About this exercise:
According to the graph reliability solution below:
(a) Which two edges are added to form G'?
(b) Which type of state has three components, one containing x, one containing y, and one containing z?
(c) How does G' compare with G in reliability?

Quoted passage:
——————————

Solutions for Questions 1, 2, 3.

CSE 591 Assignment One

Let G=(V,E) be an undirected graph, and consider the all-terminal operation on G. Suppose that e={x,y} is an edge of G, and that z is a vertex different from x and y. Form a graph G' by removing the edge e and adding the edges e'={x,z} and e''={y,z}, so that p_e = p_{e'} = p_{e''}.
Establish a relationship between the all-terminal reliability of G and that of G'.

Solution: Consider the possible states of G-e. Partition these states into classes as follows:
- Type I - connected states
- Type IIa - disconnected states having two components, one containing x and y, the other containing z
- Type IIb - disconnected states having two components, one containing x and z, the other containing y
- Type IIc - disconnected states having two components, one containing z and y, the other containing x
- Type III - disconnected states having three components, one containing x, one containing y, and one containing z
- Type IV - all other disconnected states
Let Pr[X] denote the probability of being in a state of type X. Now compute the reliability of G as follows. If the state of G-e is type I, edge e can operate or fail; if type IIb or type IIc, edge e must operate; and if any other type, there is no way for e to make the state operational. So the reliability of G is Pr[I] + p_e (Pr[IIb] + Pr[IIc]).
Now compute the reliability of G'. If type I, e' and e'' can both either operate or fail. If type IIa, either e' or e'' or both must operate. If type IIb, e'' must operate, and e' can operate or fail. If type IIc, e' must operate, and e'' can operate or fail. If type III, both e' and e'' must operate. If type IV, there is no way for e' and e'' to connect the state. So the reliability of G' is Pr[I] + (2p_e - p_e*p*e) Pr[IIa] + p_e(Pr[IIb] + Pr[IIc]) + p_e*p_e*Pr[III].
The difference between the reliability of G' and that of G is (2p_e - p_e*p*e) Pr[IIa] + p_e*p_e*Pr[III]. Since probabilities are always nonnegative, this difference is nonnegative, and hence G' IS AT LEAST AS RELIABLE AS G.

——————————

Given information:
3.730; O 3.648 0.803 1.343; H 3.436 0.671 0.381; H 4.097 1.659 1.407; O 1.284 -4.365 3.337; H 1.978 -3.725 3.618; H 0.441 -3.928 3.593; O 1.812 -0.193 3.130; H 1.257 0.489 3.585; H 2.437 0.284 2.534; O -2.762 2.065 0.347; H -2.036 1.870 -0.277; H -2.538 1.539 1.144"}], "run_times": ["a search by a learned potential (OrbMol-v2, with a cheap continuum), with single points and forces by B3LYP-D4 in C-PCM water in PySCF, 2 runs (12 to 18 atoms): 114 to 244 s each on 8 vCPUs (AMD EPYC, Intel Xeon).", "relaxation of the likeliest forms by B3LYP-D4 in C-PCM water, in PySCF (18 atoms): 497 s on 8 vCPUs (AMD EPYC).", "a search by a learned potential (OrbMol-v2, with a cheap continuum), with single points by B3LYP-D4 in C-PCM water in PySCF (3 atoms): 18 s on 8 vCPUs (AMD EPYC).", "relaxation of the likeliest forms by B3LYP-D4 in C-PCM water, in PySCF, 2 runs (3 to 12 atoms): 17 to 274 s each on 4 vCPUs (AMD EPYC).", "vibrations by B3LYP-D4 in C-PCM water, in PySCF, 4 runs (2 to 9 atoms): 5 to 126 s each on 4 vCPUs (AMD EPYC).", "def2-TZVPD single points in PySCF, in four functionals in SMD water, and in ωB97M-V also in C-PCM and a vacuum, 10 runs (2 to 18 atoms): 5 to 619 s each on 4 vCPUs (AMD EPYC, Intel Xeon).", "vibrations by B3LYP-D4 in C-PCM water, in PySCF, 3 runs (12 to 18 atoms): 112 to 580 s each on 16 vCPUs (AMD EPYC).", "a search of outer waters by a learned potential (OrbMol-v2, with a cheap continuum), 4 runs (42 to 54 atoms): 588 to 1,286 s each on 32 vCPUs (AMD EPYC).", "relaxation with outer waters by B3LYP-D4 in C-PCM water, in PySCF, 4 runs (42 to 54 atoms): 667 to 2,448 s each on 16 vCPUs (AMD EPYC, Intel Xeon).", "def2-TZVPD single points in PySCF, in three functionals in SMD water, 3 runs (45 to 54 atoms): 728 to 1,612 s each on 16 vCPUs (AMD EPYC).", "vibrations with outer waters by B3LYP-D4 in C-PCM water, in PySCF, 4 runs (42 to 51 atoms): 1,477 to 1,944 s each on 32 vCPUs (Intel Xeon).", "a search for forms with more bound waters by a learned potential (OrbMol-v2, with a cheap continuum), with single points by B3LYP-D4 in C-PCM water in PySCF (12 atoms): 30 s on 8 vCPUs (Intel Xeon).", "def2-TZVPD single points in PySCF, in three functionals in SMD water (42 atoms): 1,163 s on 8 vCPUs (AMD EPYC).", "relaxation by B3LYP-D4 in C-PCM water, in PySCF (2 atoms): 17 s on 4 vCPUs (AMD EPYC).", "ωB97M-V/def2-QZVPPD single point in SMD water, in PySCF, 4 runs (2 to 15 atoms): 5 to 313 s each on 4 vCPUs (AMD EPYC)."]}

——————————

Solution:
(a) e'={x,z} and e''={y,z}.
(b) Type III.
(c) G' is at least as reliable as G.